Lectio Divina for Families


Lectio Divina with Young Children

You can walk even young children through the basic movements of Lectio Divina following these steps:

  1. Read: Use a short story (the shorter the better, but definitely less than five minutes long) from a good picture Bible or a Bible-based storybook . Help your child prepare to hear the story by allowing a short snuggling/settling down time, and explaining what you’re going to do: 

    • “Now let’s read a story about God (or Jesus). While I read, you listen for what God (or Jesus) is doing in the story.” 

    • Don’t worry about questions or interruptions; if they are about the text, then your child is already “meditating” on it; if not, address the distraction and gently redirect attention back to the story. You may want to read the story or parts of the story again, either immediately or during a later step.

  2. Reflect: If your child doesn’t have questions or comments of her own, offer some comments and prompting questions: 

    • What is happening in the picture (or in the story)? Why? 

    • What are characters thinking or feeling? 

    • How does this story point to Jesus?

    • How is God (or Jesus) acting in this story? (If God isn’t directly mentioned in the story, you may need to suggest some ways that God is quietly present.) 

    • Which character would you like to be? What would you do differently if you were that character? How would you feel?

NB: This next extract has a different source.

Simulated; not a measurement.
{"material": "amorphous Al₇₆Y₁₂Zr₁₂ oxide", "nominal_atomic_percent": {"Al": 29.69, "O": 60.94, "Y": 4.69, "Zr": 4.69}, "how_its_cells_were_made": "The learned potential PET-MAD-S 1.6 cooled 6 melts of about 99 atoms (starting temperature 3200 to 3600 K) at 70 to 78 K/ps, with its pressure corrected to DFT's, to 45% of their starting temperature, and then to 300 K in a few ps. VASP, in r²SCAN+rVV10 without spin, then relaxed each glass's atoms and volume at 0 K. Springs kept the hot anions from pairing. So fast a quench leaves more disorder than a real glass has, and the composition may really crystallise or unmix.", "cell": "Number 2 of 6. One cell's values scatter about the glass's.", "atoms_in_the_cell": {"Al": 30, "O": 61, "Y": 4, "Zr": 5}, "structure": {"method": "A learned potential's quench, last relaxed in r²SCAN+rVV10 by our DFT code.", "cubic_cell_side_angstrom": 10.412, "positions_angstrom": {"Al": [[7.12, 5.38, 10.15], [0.11, 9.0, 7.99], [4.68, 4.06, 7.2], [8.33, 2.2, 9.98], [1.39, 8.86, 0.4], [4.63, 7.71, 4.65], [1.54, 3.28, 3.03], [0.11, 2.55, 7.6], [6.31, 3.04, 1.78], [5.37, 3.33, 9.57], [3.06, 10.18, 8.76], [4.33, 8.19, 1.35], [0.96, 1.65, 0.26], [5.54, 9.5, 7.16], [4.89, 4.38, 4.23], [5.64, 10.38, 2.58], [3.53, 1.57, 1.12], [0.25, 6.23, 9.38], [7.5, 6.23, 4.76], [7.78, 2.28, 3.88], [2.63, 9.21, 5.96], [4.15, 5.51, 1.21], [9.3, 4.19, 1.46], [8.12, 7.0, 7.77], [1.34, 5.52, 1.17], [2.61, 5.91, 4.07], [2.93, 9.56, 3.22], [2.23, 3.96, 9.08], [7.31, 9.17, 4.7], [1.0, 4.86, 6.62]], "O": [[1.77, 3.3, 6.87], [2.83, 0.84, 10.11], [7.13, 3.43, 0.03], [10.36, 4.89, 0.03], [8.49, 8.73, 0.6], [1.59, 9.11, 9.01], [0.91, 8.86, 6.39], [2.35, 0.01, 4.65], [4.65, 8.97, 3.35], [5.0, 2.36, 0.6], [7.25, 9.55, 3.01], [1.43, 5.44, 8.27], [8.87, 9.43, 5.5], [8.72, 2.32, 8.27], [0.49, 10.39, 0.61], [1.97, 2.33, 1.58], [2.68, 4.66, 0.26], [5.32, 5.07, 10.14], [6.7, 4.7, 4.98], [6.65, 7.22, 10.02], [6.5, 0.33, 8.18], [9.08, 1.16, 3.66], [0.41, 4.51, 2.44], [10.3, 1.07, 6.66], [9.85, 4.07, 6.85], [3.92, 0.68, 2.56], [1.03, 2.59, 9.15], [8.65, 6.83, 3.6], [5.21, 6.8, 1.99], [6.2, 3.46, 7.93], [5.6, 9.44, 0.96], [6.43, 7.62, 4.77], [6.42, 10.24, 5.76], [2.7, 8.94, 1.58], [2.63, 6.05, 2.3], [6.36, 1.63, 2.96], [7.81, 5.43, 8.52], [7.98, 3.46, 2.58], [5.14, 4.23, 2.45], [4.54, 5.76, 7.42], [3.75, 7.16, 10.41], [6.72, 8.13, 7.72], [7.62, 0.77, 0.23], [4.28, 6.0, 4.62], [4.54, 9.14, 8.7], [0.2, 9.33, 3.32], [9.79, 7.36, 8.33], [0.88, 7.16, 0.37], [9.67, 2.38, 0.73], [1.03, 2.17, 4.26], [8.15, 5.56, 1.12], [3.82, 3.33, 8.58], [3.01, 0.26, 7.09], [2.58, 7.94, 4.37], [8.99, 9.81, 8.36], [7.81, 2.34, 5.66], [1.22, 5.83, 5.21], [4.63, 3.3, 5.64], [8.45, 6.25, 6.21], [2.87, 4.0, 3.94], [4.29, 8.57, 6.19]], "Y": [[2.88, 2.04, 5.53], [7.34, 7.43, 1.9], [9.08, 0.04, 1.78], [10.38, 7.62, 4.67]], "Zr": [[4.93, 7.03, 8.85], [7.81, 4.08, 6.81], [0.16, 0.4, 4.72], [8.1, 0.6, 6.94], [7.08, 9.42, 9.75]]}}, "density": {"method": "The volume that VASP's r²SCAN+rVV10 gave after the learned potential's quench.", "known_error": "It was 4% from the measured density (root mean square) in 45 oxide glasses and dense films.", "g_per_cm3": 3.82}, "thermal_conductivity": {"method": "Calculated by the harmonic theory of Allen and Feldman, in r²SCAN+rVV10 without spin, by our plane-wave PAW DFT code. That relaxed the cell's atoms again at its volume, to 0.003 eV/Å, and found its force constants by perturbation theory, at 500 eV and Γ. They were interpolated to 4×4×4 wavevectors, with the long-ranged forces of the Born charges. A mode's diffusivity sums its couplings to the others by the heat flux, and we gave that sum's delta function a Gaussian's standard deviation of 1.4 meV, which is four spacings of the lower half of the modes. The modes have Bose–Einstein statistics, and the structure is frozen at every temperature. Anharmonicity, the long free paths of sound waves, any electrons' heat and a film's interfaces are left out.", "known_error": "It usually reads low, and it failed its check on films. For about 55 bulk oxide glasses at room temperature, it gave a median 0.8 of the measured value, and 0.65 to 1.1 for eight in ten. About a quarter of those were measured as diffusivities, which we multiplied by our own heat capacities. For 19 oxide and nitride films the median was 0.8 too, but that range was 0.5 to 1.6, and it predicted the changes between one laboratory's films no better than assuming none. In–Zn and In–Ga–Zn oxides read 0.45 to 0.75, and no oxide of Hf or Zr could be checked. Other temperatures are nearly unchecked, and the cold values can be much lower still, as Si₃N₄'s was at 100 K.", "at_300_k_w_per_m_k": 1.22, "along_x_y_and_z_at_300_k_w_per_m_k": [1.24, 1.15, 1.28], "by_temperature_w_per_m_k": {"100 K": 0.478, "150 K": 0.747, "200 K": 0.955, "250 K": 1.11, "300 K": 1.22, "400 K": 1.37, "500 K": 1.46, "600 K": 1.51}}, "dielectric_response": {"method": "Perturbation theory in r²SCAN+rVV10 by our DFT code, on a shifted 2×2×2 mesh, with the ions' part from the harmonic modes at Γ. One soft mode can dominate that part in a cell.", "known_error": "These weren't themselves checked against measurements. In 356 oxide cells both constants were a median 2% above those of a method in VASP, whose static constant erred by about 25% against measured oxides. That one was 1.6 to 1.8 times too high for five of nine films with much La or Zr, and only 0.4 to 0.6 of the four highest measured constants, those of Nb₂O₅, SrTa₂O₆, LaLuO₃ and a bismuth borate.", "electronic_dielectric_constant": 3.21, "static_dielectric_constant": 11.2, "mean_born_charges_e": {"Al": 2.82, "O": -1.99, "Y": 3.63, "Zr": 4.48}}, "run_times": ["r²SCAN+rVV10 relaxation, perturbation theory with a field and Allen–Feldman sums in our DFT code (100 atoms): 377 s on 16 vCPUs (AMD EPYC)."]}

  3. Respond: Invite your child to respond to the story in prayer: “You know, God gives us stories like this to help us grow closer to him. Let’s pray to God about this story. What would you like to say to God? Or what questions do you want to ask God about this story?” 

    • Provide guiding prompts, if necessary. Be sure to offer your own prayer response, both to make the experience prayerful for you and to model prayer for your child.

  4. Rest: With young children, the contemplation step can be described as listening to God: “Now that we’ve prayed to God about this story, let’s be quiet so we can hear what God might be saying back to us, inside our hearts.” 

    • Take at least thirty seconds to be silent. If your child is restless or noisy, do your best to complete the period of silence yourself.

Wrapping up: You can finish by asking your child whether they heard God speaking to them. If they say no, you can reassure her that it’s okay—sometimes we aren’t listening closely enough, and sometimes God just likes to spend time quietly with us. 

Lectio Divina with Older Kids

You can walk your older children through the basic movements of Lectio Divina following these steps:

  1. Read: First, select a short reading—the shorter, the better: a paragraph or two, or even a sentence or two from the Bible. If you’re trying this for the first time, select a passage from one of the Gospels or a commonly discussed Old Testament story. Read the text slowly and carefully. Explain words or situations your children may not understand, consulting footnotes or commentaries as necessary. Read the text slowly two or three times, allowing a brief pause between readings.

  2. Reflect: Invite your kids to reflect on the meaning of the passage. You can offer guiding questions such as:

    • What words or images stood out for you? Why? 

    • What does the reading mean to you?

    • How does this story point to Jesus?

    • Does it say anything important about your life right now? 

    • Spend just a few minutes sharing as a family.

  3. Respond: Invite your kids to offer their insights during the meditation step in prayer. This can be done silently or out loud; if your family is just beginning, you may want to offer the prayer yourself on behalf of the whole family, in order to provide an example. During the prayer step, you might offer thanksgiving to God for important insights that emerged from the text. Or, if the text was difficult to meditate on, you might ask God for guidance and clarity. If the text was challenging or caused anxiety, you might ask God for humility, strength, and the ability to trust in His providence.

  4. Rest: Invite your kids to still themselves and attend to God’s presence. God may speak to them in a particular way, or may just be with you in silence.